In order for any noun to come to life, however small and insignificant, it must be set into a dramatic motion that embodies life and yet is bigger than life.  The volunteer daisy or dandelion is an abstraction until it appears as a volunteer in the interstices of a cement sidewalk.  The person who strives toward a goal, however noble, remains an abstraction until presented in the concrete of a near-to-impossible landscape.

There are many unwise temptations to be coped with in the act of composition.  Notable among these temptations are the urges to describe, explain, and, perhaps worst of all, the temptation to prove you are a writer by orotund examples of logic and/or vocabulary.

Many of these fall by the wayside when you consider another great temptation, which is to demonstrate in the manner of a bull or bronco rider at a rodeo, your ability to stay on the literary horse through your use of simile and metaphor.  

If you can distinguish the rodeo writer from his lumbering gait, over-large belt buckles, and ornate boots which no working cowboy would give a second thought to, you can distinguish the showy writer by his or her need to describe every sunrise and sunset as though it were a back drop for a Wagnerian opera, then, in the manner of a calf roper, wrestle sentence after sentence to the ground, tie it with a swirl of gerunds and adverbs, before raising an italic or two and at least one exclamation mark in an arm wave of victory.

In your eagerness to establish your own peer relationship with the likes of Louise Erdrich, Willa Cather, Elmore Leonard, and Philip Roth, you have gone out of your way to learn such mischief, thinking writing to be a rodeo rather than a story or an essay, pumping up your language the way a body builder pumps iron, casting about for the literary equivalents of steroids with which you could flex your sentences, bulge your paragraphs, and, of course, lose track of the story or subject on which you'd embarked.

You might even reach for the pathetic fallacy, where planets, oceans, mountains, and trees take on human characteristics, perhaps in demonstration of your pantheistic vision but more likely to demonstrate your overeagerness to demonstrate how all the elements, known and unknown, are there in support of your story or argument.

With time, your excesses came back to haunt you.  In order to pay the rent, you became an editor, at first to avoid other jobs which seemed to share the common denominator of tediousness, but then because editing began to make sense in much the same way writing made sense, which is to say because editing a good writer was as much fun as reading a good book or writing a story.

You could by then argue with yourself that such excesses are necessary to get the essence of your intent down.  Writing in terms of them would influence your characters, their scenes, and the settings of these scenes.  Of course, you'd edit them all out in subsequent drafts.

This approach is in some ways the equivalent of telling a group of noisy youngsters to keep it down, to stop showing off, to behave more like an adult.  You might even go so far as to tell them to stop trying to do the thing they do best, which is noisily interact, trusting dreams and fantasies, ruled by as unexaggerated world as possible.

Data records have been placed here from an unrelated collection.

Relaxed structures: Ta5Nb2Ru7

Biaxial strain was applied to Ta5Nb2Ru7 in the (001) plane. Positive strain is tensile. The atoms and the rest of the lattice relaxed, so that the only stress is the imposed one.

Ta5Nb2Ru7 (P4/mmm), +1.5% biaxial strain in the (001) plane, relaxed in PBEsol (VASP):
{"group": "P4/mmm", "cell": {"a": 3.067, "c": 23.442}, "sites": [["Nb", "2h", 0.5, 0.5, 0.2858], ["Ru", "1b", 0, 0, 0.5], ["Ru", "2g", 0, 0, 0.0719], ["Ru", "2g", 0, 0, 0.2069], ["Ru", "2g", 0, 0, 0.3646], ["Ta", "1c", 0.5, 0.5, 0], ["Ta", "2h", 0.5, 0.5, 0.142], ["Ta", "2h", 0.5, 0.5, 0.429]]}

Ta5Nb2Ru7 (P4/mmm), +3% biaxial strain in the (001) plane, relaxed in PBEsol (VASP):
{"group": "P4/mmm", "cell": {"a": 3.113, "c": 22.959}, "sites": [["Nb", "2h", 0.5, 0.5, 0.2853], ["Ru", "1b", 0, 0, 0.5], ["Ru", "2g", 0, 0, 0.0703], ["Ru", "2g", 0, 0, 0.2055], ["Ru", "2g", 0, 0, 0.3651], ["Ta", "1c", 0.5, 0.5, 0], ["Ta", "2h", 0.5, 0.5, 0.1417], ["Ta", "2h", 0.5, 0.5, 0.4287]]}

Ta5Nb2Ru7 (P4/mmm), +4.5% biaxial strain in the (001) plane, relaxed in PBEsol (VASP):
{"group": "P4/mmm", "cell": {"a": 3.158, "c": 21.583}, "sites": [["Nb", "2h", 0.5, 0.5, 0.2855], ["Ru", "1b", 0, 0, 0.5], ["Ru", "2g", 0, 0, 0.071], ["Ru", "2g", 0, 0, 0.2126], ["Ru", "2g", 0, 0, 0.3589], ["Ta", "1c", 0.5, 0.5, 0], ["Ta", "2h", 0.5, 0.5, 0.1435], ["Ta", "2h", 0.5, 0.5, 0.4277]]}

Ta5Nb2Ru7 (P4/mmm), +4.5% biaxial strain in the (001) plane, other dimensions held, relaxed in PBEsol (VASP):
{"group": "P4/mmm", "cell": {"a": 3.158, "c": 23.853}, "sites": [["Nb", "2h", 0.5, 0.5, 0.2853], ["Ru", "1b", 0, 0, 0.5], ["Ru", "2g", 0, 0, 0.0695], ["Ru", "2g", 0, 0, 0.2019], ["Ru", "2g", 0, 0, 0.368], ["Ta", "1c", 0.5, 0.5, 0], ["Ta", "2h", 0.5, 0.5, 0.1407], ["Ta", "2h", 0.5, 0.5, 0.4292]]}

Most productive writers exaggerate.  They even go so far as to exaggerate ordinariness.  Consider, for example, what Melville did with Bartleby.

Comedy is exaggerated tragedy.  Humor is exaggerated awareness of the human condition.  How, oh, how can we be aware without seeing the universe about us as anything but an enormous cosmic exaggeration?

The Trickster, Captain Spaulding, The Coyote, certain poets, and certain writers, circulate among us with their stories, their versions, their stage make-up eyebrows.  You have a good start with the eyebrows.